Alcaraz earning praise

That ‘completeness’ is a significant reason why Alcaraz has generated such excitement among observers.

Of the many plaudits Alcaraz receives, one constant is that his game style blends the best elements of the Big Three – Djokovic, Nadal and Roger Federer.

Alcaraz is most often compared to Nadal – both Spaniards achieved similar milestones at almost identical ages – yet Nadal’s long-time coach, Toni Nadal, noted Alcaraz was a more complete player than his nephew at the same age.

Some tennis commentators have seriously debated whether Alcaraz could match the Grand Slam winning exploits of this legendary trio – all of whom own at least 20 major singles titles.

Djokovic described him as the future of men’s tennis. Famed coach Rick Macci predicted Alcaraz would win more than 10 Grand Slam titles by age 24. Seven-time major champion Mats Wilander declared Alcaraz “could turn out to be the single most important tennis player that we have ever had in our sport”.

Rather than worry about such commentary increasing pressure and expectation, Team Alcaraz has instead embraced it.

Alcaraz’s coach Juan Carlos Ferrero told The Tennis Podcast he believed his protégé was “only 60 per cent of his maybe top (level)”.

Alcaraz himself, in his Players’ Voice essay, declared: “I am ambitious and my goals are big, I'm not going to lie. My dream is to be one of the best in history.”

Masur was inclined to agree with Ferrero’s assessment, given the Spaniard – himself a major-winning former world No.1 – would have seen things from Alcaraz in practice nobody else was privy to.

"I've worked with players, and sometimes when you're on court with them… I remember a practice session with Nick Kyrgios in Darwin one afternoon, and he was in one of those moods where he was just lighting it up and playing doubles with Thanasi (Kokkinakis) and having fun. And I was like, 'wow',” Masur said. 

“Sometimes you just see things on a practice court, as Ferrero would have seen with Alcaraz, where you're just like, 'woah'.

“If this starts to flow into his matches, no one's going to get close.”

The next frontier: Djokovic rematch

When Alcaraz won the US Open and rose to world No.1 for the first time, Djokovic was absent from the field in New York.

When Djokovic won the Australian Open and reclaimed the top ranking, Alcaraz had not participated.

And at Indian Wells, Alcaraz seized the title and the top ranking, yet again in Djokovic’s absence. 

The game’s two most recent Grand Slam champions are like ships passing in the night, further removed from their one and only meeting in Madrid almost a year ago – an epic which Alcaraz claimed in a third-set tiebreak.

Carlos Alcaraz (R) beat Novak Djokovic (L) 6-7(5) 7-5 7-6(5) in the semifinals of the Madrid Masters in 2022. It remains the only time they have ever played each other. (Getty Images)

It is the match-up everyone wants to see when both compete during the upcoming European clay-court season, and beyond.

Alcaraz included.

“Novak is one of the best players in the world.
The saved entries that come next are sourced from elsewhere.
# Learned estimates of DFT results for real and hypothetical materials (not simulated directly)

Task: estimate the ML-r²SCAN result for CoGe in P212121.
Answer: ρ × λ (best axis) 69 ×10⁻¹⁶ Ω m²

Q: What does ML-r²SCAN give for MnPt4Au3 in Pmma?
A: The ρ × λ (best axis) is 11 ×10⁻¹⁶ Ω m².

Q: What does ML-r²SCAN give for tetragonal Mg7TiAlZn11Co5 in P-4m2?
A: The ρ × λ (best axis) is 18 ×10⁻¹⁶ Ω m².

Q: What does ML-r²SCAN give for tetragonal La2Pt4InSn3 in P-4m2?
A: The ρ × λ (best axis) is 12 ×10⁻¹⁶ Ω m².

Q: What does ML-r²SCAN give for In3Mg4Pt4 in Immm?
A: The ρ × λ (best axis) is 13 ×10⁻¹⁶ Ω m².

Q: What does ML-r²SCAN give for rhombohedral Ni14RhGa in R3?
A: The ρ × λ (best axis) is 9 ×10⁻¹⁶ Ω m².

Q: What does ML-r²SCAN give for monoclinic Ba2RhTiO6 in P2_1/c?
A: The ρ × λ (best axis) is 35 ×10⁻¹⁶ Ω m².

Q: What does ML-r²SCAN give for trigonal MgScTa2N4 in P-3m1?
A: The ρ × λ (best axis) is 13 ×10⁻¹⁶ Ω m².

That's obvious. I will say that if you want to be the best, you have to beat the best,” he said. 

“I really wanted to play against Novak again.”

Masur recalls being courtside during the Australian Open 2023 final – where Djokovic won his 10th title with a straight-sets domination of Stefanos Tsitsipas – and marvelling at the Serb’s level. 
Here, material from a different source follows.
Output of a DFT surrogate for real and hypothetical materials

compound  space group  theory  electrical resistivity times electron mean free path (ρ·λ) for transport along the best axis [×10⁻¹⁶ Ω m²]
CaIn2Cu4BiPt2  I4mm  ML-r²SCAN  13.8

He believes the timing is perfect for the second installment of the Alcaraz-Djokovic series, given this critical juncture of their respective careers.

"I was sitting there looking at the depth of shot and movement, certainly on that surface, and I was like, 'I don't know how you actually beat him',” Masur said of Djokovic, who turns 36 in May.

“This will be the big test for Alcaraz. We know Novak is a competitive beast. (Missing all those events) at this stage of his career, it's probably given him another year of motivation. All those months of not competing and travelling has probably freshened him up mentally, and made him pretty keen for the challenge. 

"We know Alcaraz is going to get better as the years go by. We know Novak, given his age... you can't imagine he can carry this (high level) on for another three to five years. 

"Where they meet and on what surface will be very interesting."